The Code Property Graph¶
MATE primarily finds vulnerabilities by static program analysis over the target’s CPG, which combines representations of a program’s syntax, control-flow, and dependencies into a unified graph structure that can be queried to identify potential flaws. The MATE CPG consists of the target’s:
abstract syntax tree (AST)
call graph (CG)
control-flow graph (CFG)
inter-procedural control-flow graph (ICFG)
inter-procedural dataflow-graph (DFG)
control-dependence graph (CDG)
points-to graph (PTG)
source-code to machine-code mapping
memory layout and DWARF type graph
The CPG is a labeled property graph, meaning a graph where every node or edge
has a collection of attributes, i.e. key/value pairs. For example, many of the
nodes in the CPG represent parts of the syntax of the input program, like
Function
nodes. Function
nodes have attributes like “name”, which can be
accessed through the Python query API.
See CPG Schema for detailed information about the various kinds of nodes, edges, and attributes in the CPG.

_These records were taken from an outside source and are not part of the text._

Relaxed structures: Immm K2PtS2(001) on R-3m BaTiF6(10-10)

2 cells of K2PtS2(001) on 1 of BaTiF6(10-10), with [010] along [0001]; the film is strained by +1.7% and +1.7% in the plane and −0.7% along its normal. The learned potential PET-MAD placed the film on the substrate, for up to three pairs of terminations. DFT then relaxed up to 6 Å on each side of the interface, with the rest of the substrate held and the rest of the film rigid, and the same atoms of each slab alone.

The interface (9 Ba, 54 F, 20 K, 10 Pt, 20 S and 9 Ti atoms), relaxed in r2SCAN+rVV10:
122
Lattice="7.1765 0 0 0 7.3458 0 0 0 56" pbc="T T F"
F 4.718 0.002 6.533
F 7.165 1.252 7.19
F 0.005 6.113 7.191
Ti 6.004 0.004 7.86
Ba 2.388 0.004 8.143
F 4.875 1.337 8.677
F 7.14 3.68 8.701
F 4.883 6.009 8.678
F 2.309 2.408 9.23
F 2.312 4.944 9.232
F 7.057 0.005 9.457
Ti 1.176 3.676 10.053
Ba 4.8 3.675 10.113
F 2.444 0.002 10.778
F 0.134 2.379 10.893
F 0.132 4.972 10.893
F 4.696 1.285 11.502
F 2.383 3.676 11.509
F 4.697 6.062 11.502
Ba 7.161 0.002 12.195
Ti 3.585 0 12.276
F 4.849 3.673 12.885
F 2.457 1.294 13.005
F 2.457 6.052 13.005
F 7.111 2.379 13.632
F 7.111 4.967 13.632
F 4.719 0 13.752
Ba 2.392 3.673 14.379
Ti 5.981 3.673 14.379
F 0.065 0 15.005
F 4.849 2.379 15.126
F 4.849 4.967 15.126
F 2.327 1.294 15.752
F 2.327 6.052 15.752
F 7.111 3.673 15.872
Ti 1.196 0 16.499
Ba 4.784 0 16.499
F 2.457 3.673 17.126
F 0.065 1.294 17.246
F 0.065 6.052 17.246
F 4.719 2.379 17.873
F 4.719 4.967 17.873
F 2.327 0 17.993
Ba 0 3.673 18.62
Ti 3.588 3.673 18.62
F 4.849 0 19.246
F 2.457 2.379 19.367
F 2.457 4.967 19.367
F 7.111 1.294 19.993
F 7.111 6.052 19.993
F 4.719 3.673 20.113
Ba 2.381 0 20.719
Ti 5.973 0 20.728
F 4.832 1.292 21.476
F 4.832 6.054 21.477
F 0.044 3.674 21.578
F 2.305 2.373 22.176
F 2.306 4.973 22.176
F 7.069 0.001 22.27
Ba 4.791 3.673 22.761
Ti 1.261 3.673 23.019
F 2.398 0 23.499
F 0.154 2.395 23.888
F 0.155 4.952 23.888
F 4.688 1.35 24.208
F 4.688 5.997 24.21
F 2.526 3.674 24.395
Ti 3.588 0.001 24.933
Ba 7.163 0.001 24.961
F 2.458 1.254 25.811
F 2.459 6.094 25.813
F 4.813 0.003 26.343
K 2.61 3.676 27.168
K 2.918 0.006 28.125
S 0.776 1.852 29.329
S 0.776 5.507 29.329
Pt 6.45 0.006 29.378
Pt 6.452 3.679 29.4
S 4.948 1.86 29.457
S 4.948 5.499 29.457
K 2.849 3.68 31.104
K 2.857 0.007 31.269
K 6.464 1.848 32.251
K 6.465 5.513 32.251
S 1.338 0.005 34.037
S 4.39 0.011 34.037
Pt 2.864 1.844 34.035
S 1.338 3.678 34.037
S 4.39 3.684 34.037
Pt 2.864 5.517 34.035
K 6.451 1.844 35.804
K 6.451 5.517 35.804
K 2.863 0.007 36.889
K 2.863 3.68 36.889
Pt 6.453 0.007 38.655
S 0.801 1.847 38.657
S 4.926 1.841 38.657
Pt 6.453 3.68 38.655
S 0.801 5.52 38.657
S 4.926 5.514 38.657
K 2.863 0.008 40.424
K 2.863 3.681 40.424
K 6.451 1.843 41.509
K 6.451 5.516 41.509
S 1.338 0.005 43.277
S 4.39 0.011 43.277
Pt 2.864 1.844 43.275
S 1.338 3.678 43.277
S 4.39 3.684 43.277
Pt 2.864 5.517 43.275
K 6.452 1.845 45.076
K 6.452 5.518 45.076
K 2.858 0.007 46.073
K 2.858 3.68 46.073
Pt 6.451 0.013 47.959
S 0.796 1.85 47.96
S 4.93 1.85 47.957
Pt 6.451 3.686 47.959
S 0.796 5.523 47.96
S 4.93 5.523 47.957
K 2.866 0.017 49.417
K 2.866 3.69 49.417

The strained slab of Immm K2PtS2(001) alone (20 K, 10 Pt and 20 S atoms), relaxed in r2SCAN+rVV10:
50
Lattice="7.1765 0 0 0 7.3458 0 0 0 34.56" pbc="T T F"
K 2.859 0.013 6.526
K 2.859 3.686 6.523
Pt 6.449 0.012 7.971
S 0.791 1.848 7.984
S 4.929 1.848 7.983
Pt 6.448 3.685 7.971
S 0.792 5.521 7.983
S 4.928 5.521 7.982
K 2.86 0.009 9.848
K 2.863 3.683 9.849
K 6.448 1.846 10.832
K 6.45 5.519 10.831
S 1.336 0.005 12.657
S 4.388 0.011 12.657
Pt 2.863 1.844 12.655
S 1.336 3.678 12.657
S 4.388 3.684 12.657
Pt 2.863 5.517 12.655
K 6.449 1.845 14.424
K 6.449 5.518 14.424
K 2.861 0.008 15.508
K 2.861 3.68 15.508
Pt 6.451 0.008 17.275
S 0.8 1.848 17.277
S 4.924 1.842 17.277
Pt 6.451 3.681 17.275
S 0.8 5.521 17.277
S 4.924 5.515 17.277
K 2.861 0.009 19.044
K 2.861 3.681 19.044
K 6.449 1.844 20.128
K 6.449 5.517 20.128
S 1.336 0.005 21.897
S 4.388 0.011 21.897
Pt 2.863 1.844 21.895
S 1.336 3.678 21.897
S 4.388 3.684 21.897
Pt 2.863 5.517 21.895
K 6.45 1.845 23.696
K 6.45 5.518 23.696
K 2.856 0.008 24.693
K 2.856 3.681 24.693
Pt 6.45 0.013 26.578
S 0.794 1.85 26.579
S 4.928 1.85 26.576
Pt 6.45 3.686 26.578
S 0.794 5.523 26.579
S 4.928 5.523 26.576
K 2.865 0.018 28.037
K 2.865 3.691 28.037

The CPG is stored in a PostgreSQL database.
General Guidelines¶
One of the central features of the MATE CPG is a comprehensive and accurate mapping between program representations that occur at different phases of compilation, from the source level (LLVM bitcode), through the LLVM middle-end, all the way to the binary and its embedded DWARF debugging information. Thus, the CPG contains three different representations of the input program corresponding to the following stages of compilation:
LLVM IR
LLVM middle-end (nodes and edges that start with “MI”)
Binary (nodes and edges that start with “MC” and “ASM”)

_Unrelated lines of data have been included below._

Relaxed structures: Cmcm V2B3(010) on C2/m TiO(20-1)

3 cells of V2B3(010) on 1 of TiO(20-1), with [101] along [010]; the film is strained by −0.8% and −2.9% in the plane and +0.8% along its normal. The learned potential PET-MAD placed the film on the substrate, for up to three pairs of terminations. DFT then relaxed up to 6 Å on each side of the interface, with the rest of the substrate held and the rest of the film rigid, and the same atoms of each slab alone.

The interface (36 B, 15 O, 15 Ti and 24 V atoms), relaxed in r2SCAN+rVV10:
90
Lattice="4.1283 0 0 2.0641 6.2722 0 0 0 43.2" pbc="T T F"
O 4.122 0.028 7.205
O 2.061 1.86 7.215
O 4.119 4.126 7.234
Ti 4.122 2.164 7.346
Ti 4.124 6.035 7.31
Ti 2.06 2.054 9.274
Ti 4.126 4.051 9.277
Ti 2.061 6.241 9.291
O 4.125 6.194 9.279
O 2.061 4.139 9.364
Ti 4.125 1.941 11.24
O 2.061 2.069 11.355
O 4.128 4.072 11.362
O 2.058 6.206 11.363
Ti 2.064 4.197 11.472
O 4.128 2.017 13.342
Ti 2.064 2.096 13.416
Ti 4.127 4.128 13.398
Ti 2.064 6.172 13.385
O 4.128 6.247 13.486
Ti 2.063 4.036 15.245
O 2.064 2.063 15.459
O 4.128 4.268 15.47
O 2.063 6.143 15.473
Ti 2.064 0.098 15.606
O 4.13 2.089 17.385
O 2.064 4.174 17.356
Ti 4.129 0.035 17.561
Ti 2.066 2.093 17.559
Ti 4.129 4.146 17.588
V 4.131 6.266 19.311
V 4.13 2.081 19.397
V 2.067 4.176 19.386
B 2.068 2.082 20.002
B 4.128 4.174 20.002
B 2.067 6.265 20.004
B 1.04 1.033 20.952
B 3.097 3.128 20.964
B 5.159 5.221 20.95
V 3.098 1.035 21.822
V 1.034 3.127 21.827
V 3.098 5.217 21.82
B 1.036 1.034 22.689
B 3.098 3.126 22.694
B 5.161 5.218 22.688
B 2.066 2.08 23.562
B 4.131 4.173 23.562
B 2.066 6.262 23.561
V 4.13 2.081 24.43
V 2.066 4.172 24.43
V 4.13 6.262 24.43
B 2.066 2.081 25.296
B 4.13 4.172 25.296
B 2.066 6.262 25.296
B 1.033 1.036 26.239
B 3.098 3.127 26.239
B 5.162 5.218 26.239
V 3.098 1.035 26.924
V 1.034 3.126 26.924
V 3.098 5.217 26.924
V 1.033 1.036 28.566
V 3.097 3.126 28.566
V 5.162 5.217 28.566
B 3.098 1.036 29.25
B 1.034 3.126 29.25
B 3.098 5.217 29.25
B 4.13 2.081 30.193
B 2.066 4.171 30.193
B 4.13 6.262 30.193
V 2.066 2.081 31.059
V 4.13 4.171 31.059
V 2.066 6.262 31.059
B 4.13 2.081 31.925
B 2.066 4.172 31.925
B 4.13 6.263 31.925
B 3.098 1.036 32.79
B 1.034 3.126 32.79
B 3.098 5.217 32.79
V 1.034 1.036 33.618
V 3.098 3.127 33.618
V 5.162 5.218 33.618
B 3.098 1.035 34.53
B 1.034 3.126 34.53
B 3.098 5.217 34.53
B 4.131 2.08 35.499
B 2.067 4.171 35.499
B 4.131 6.261 35.499
V 2.067 2.081 36.039
V 4.131 4.172 36.039
V 2.067 6.263 36.039

The slab of C2/m TiO(20-1) alone (15 O and 15 Ti atoms), relaxed in r2SCAN+rVV10:
30
Lattice="4.1283 0 0 2.0641 6.2722 0 0 0 24" pbc="T T F"
O 4.122 0.028 6.7
O 2.061 1.86 6.711
O 4.119 4.126 6.73
Ti 4.122 2.164 6.841
Ti 4.124 6.035 6.806
Ti 2.06 2.054 8.77
Ti 4.126 4.051 8.773
Ti 2.061 6.241 8.787
O 4.125 6.194 8.775
O 2.061 4.139 8.86
Ti 4.125 1.941 10.736
O 2.061 2.069 10.851
O 4.128 4.072 10.857
O 2.058 6.206 10.859
Ti 2.064 4.197 10.967
O 4.128 2.025 12.842
Ti 2.064 2.102 12.911
Ti 4.128 4.126 12.892
Ti 2.062 6.175 12.86
O 4.126 6.236 12.969
O 2.064 2.081 14.928
O 4.127 4.191 14.928
O 2.062 6.204 14.898
Ti 2.063 0.069 15.1
Ti 2.063 4.094 15.057
Ti 4.127 0.04 16.899
Ti 2.063 2.097 16.863
Ti 4.128 4.17 16.911
O 2.062 4.235 17.24
O 4.127 2.057 17.289

The strained slab of Cmcm V2B3(010) alone (36 B and 24 V atoms), relaxed in r2SCAN+rVV10:
60
Lattice="4.1283 0 0 2.0641 6.2722 0 0 0 30.24" pbc="T T F"
V 4.133 2.052 6.761
V 2.069 4.143 6.761
V 4.133 6.234 6.761
B 2.069 2.052 7.37
B 4.133 4.143 7.37
B 2.069 6.234 7.37
B 1.037 1.007 8.306
B 3.101 3.098 8.306
B 5.165 5.188 8.306
V 3.101 1.007 9.2
V 1.036 3.098 9.2
V 3.101 5.189 9.2
B 1.037 1.007 10.059
B 3.101 3.098 10.059
B 5.165 5.189 10.059
B 2.069 2.052 10.933
B 4.133 4.143 10.933
B 2.069 6.234 10.933
V 4.133 2.052 11.802
V 2.069 4.143 11.802
V 4.133 6.234 11.802
B 2.068 2.053 12.669
B 4.133 4.143 12.669
B 2.068 6.234 12.669
B 1.036 1.008 13.611
B 3.1 3.098 13.611
B 5.164 5.189 13.611
V 3.101 1.007 14.296
V 1.036 3.098 14.296
V 3.1 5.188 14.296
V 1.036 1.007 15.938
V 3.1 3.098 15.938
V 5.164 5.189 15.938
B 3.1 1.007 16.622
B 1.036 3.098 16.622
B 3.1 5.189 16.622
B 4.132 2.052 17.565
B 2.068 4.143 17.565
B 4.132 6.234 17.565
V 2.068 2.052 18.432
V 4.132 4.143 18.432
V 2.068 6.234 18.432
B 4.132 2.053 19.297
B 2.068 4.144 19.297
B 4.132 6.234 19.297
B 3.1 1.007 20.163
B 1.036 3.098 20.163
B 3.1 5.188 20.163
V 1.036 1.008 20.991
V 3.101 3.098 20.991
V 5.165 5.189 20.991
B 3.101 1.006 21.902
B 1.036 3.097 21.902
B 3.101 5.188 21.902
B 4.134 2.051 22.871
B 2.07 4.142 22.871
B 4.134 6.233 22.871
V 2.069 2.053 23.412
V 4.133 4.143 23.412
V 2.069 6.234 23.412

The interface (36 B, 15 O, 15 Ti and 24 V atoms), relaxed in r2SCAN+rVV10:
90
Lattice="4.1283 0 0 2.0641 6.2722 0 0 0 43.2" pbc="T T F"
O 4.12 1.949 7.068
O 2.057 4.112 7.051
Ti 2.053 2.026 7.397
Ti 2.052 6.131 7.379
Ti 4.121 4.067 7.457
Ti 4.128 2.046 9.3
Ti 4.124 6.106 9.251
O 2.064 1.974 9.395
O 4.118 4.082 9.39
O 2.059 6.196 9.39
Ti 2.058 1.984 11.435
Ti 4.129 4.036 11.415
Ti 2.066 6.209 11.449
O 4.129 6.154 11.384
O 2.063 4.091 11.505
Ti 4.128 1.908 13.362
O 2.063 2.067 13.476
O 4.127 4.041 13.458
O 2.063 6.195 13.476
Ti 2.063 4.205 13.628
O 4.13 2.031 15.476
Ti 2.064 2.121 15.536
Ti 4.127 4.125 15.492
Ti 2.06 6.185 15.482
O 4.125 6.23 15.653
O 4.13 4.232 17.538
O 2.062 6.099 17.524
O 2.063 2.032 17.55
Ti 2.063 0.051 17.808
Ti 2.064 4.008 17.752
V 2.064 2.023 19.528
V 4.128 4.127 19.538
V 2.065 6.205 19.532
B 2.065 4.111 20.14
B 4.127 2.028 20.191
B 4.129 6.212 20.163
B 3.097 0.981 21.125
B 1.034 3.074 21.119
B 3.094 5.16 21.112
V 1.036 0.98 21.988
V 3.093 3.073 21.989
V 5.159 5.162 21.98
B 3.095 0.98 22.859
B 1.034 3.072 22.856
B 3.095 5.161 22.852
B 4.129 2.026 23.727
B 2.063 4.118 23.728
B 4.129 6.204 23.727
V 2.064 2.025 24.596
V 4.129 4.116 24.596
V 2.064 6.207 24.596
B 4.128 2.025 25.462
B 2.064 4.116 25.462
B 4.128 6.207 25.462
B 3.096 0.98 26.404
B 1.032 3.071 26.404
B 3.096 5.162 26.404
V 1.032 0.98 27.089
V 3.096 3.07 27.089
V 5.16 5.161 27.089
V 3.096 0.98 28.731
V 1.032 3.071 28.731
V 3.096 5.162 28.731
B 1.032 0.98 29.415
B 3.096 3.071 29.415
B 5.16 5.161 29.415
B 2.064 2.025 30.358
B 4.128 4.116 30.358
B 2.064 6.207 30.358
V 4.128 2.025 31.225
V 2.064 4.116 31.225
V 4.128 6.206 31.225
B 2.064 2.026 32.09
B 4.128 4.116 32.09
B 2.064 6.207 32.09
B 1.032 0.98 32.956
B 3.096 3.071 32.956
B 5.16 5.161 32.956
V 3.096 0.98 33.784
V 1.032 3.071 33.784
V 3.096 5.162 33.784
B 1.032 0.979 34.695
B 3.096 3.07 34.695
B 5.161 5.161 34.695
B 2.065 2.024 35.664
B 4.13 4.115 35.664
B 2.065 6.206 35.664
V 4.129 2.026 36.205
V 2.065 4.116 36.205
V 4.129 6.207 36.205

The slab of C2/m TiO(20-1) alone (15 O and 15 Ti atoms), relaxed in r2SCAN+rVV10:
30
Lattice="4.1283 0 0 2.0641 6.2722 0 0 0 24" pbc="T T F"
O 4.12 1.949 6.725
O 2.057 4.112 6.707
Ti 2.052 6.131 7.036
Ti 2.053 2.026 7.054
Ti 4.121 4.067 7.114
Ti 4.124 6.106 8.908
Ti 4.128 2.046 8.957
O 4.118 4.082 9.047
O 2.059 6.196 9.047
O 2.064 1.974 9.052
O 4.129 6.154 11.041
Ti 2.058 1.984 11.092
Ti 4.129 4.036 11.072
Ti 2.066 6.209 11.106
O 2.063 4.091 11.162
Ti 4.127 1.885 12.972
O 2.063 2.114 13.135
O 4.127 4.016 13.138
O 2.063 6.194 13.144
Ti 2.063 4.218 13.277
O 4.128 2.028 15.095
Ti 2.063 2.147 15.232
Ti 4.128 4.128 15.203
Ti 2.063 6.19 15.225
O 4.128 6.266 15.197
Ti 2.063 4.011 17.115
Ti 2.064 0.16 17.183
O 2.063 2.067 17.278
O 4.127 4.353 17.28
O 2.063 6.128 17.3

DWARF (nodes and edges that start with “DWARF”)
The LLVM IR is considered the “default” representation, since it is most similar
to the source language (C/C++). Therefore, generic names like Function
,
Block
, Instruction
, and Argument
refer to LLVM IR constructs. Nodes
representing LLVM middle-end constructs have kinds prefixed by Machine
, and
binary-level node kinds are prefixed by ASM
.
Provenance¶
The various “layers” of the CPG are constructed by different tools.
abstract syntax tree (AST): ASTGraphWriter
call graph (CG): pointer analysis (see also LLVM middle-end passes)
control-flow graph (CFG): ASTGraphWriter for intra-procedural control-flow
inter-procedural control-flow graph (ICFG): pointer analysis
inter-procedural dataflow-graph (DFG): pointer analysis for flows through memory and calls) and ASTGraphWriter for intra-procedural flows
control-dependence graph (CDG): ASTGraphWriter
points-to graph (PTG): pointer analysis
source-code to machine-code mapping: machine-code mapping
memory layout and DWARF type graph: machine-code mapping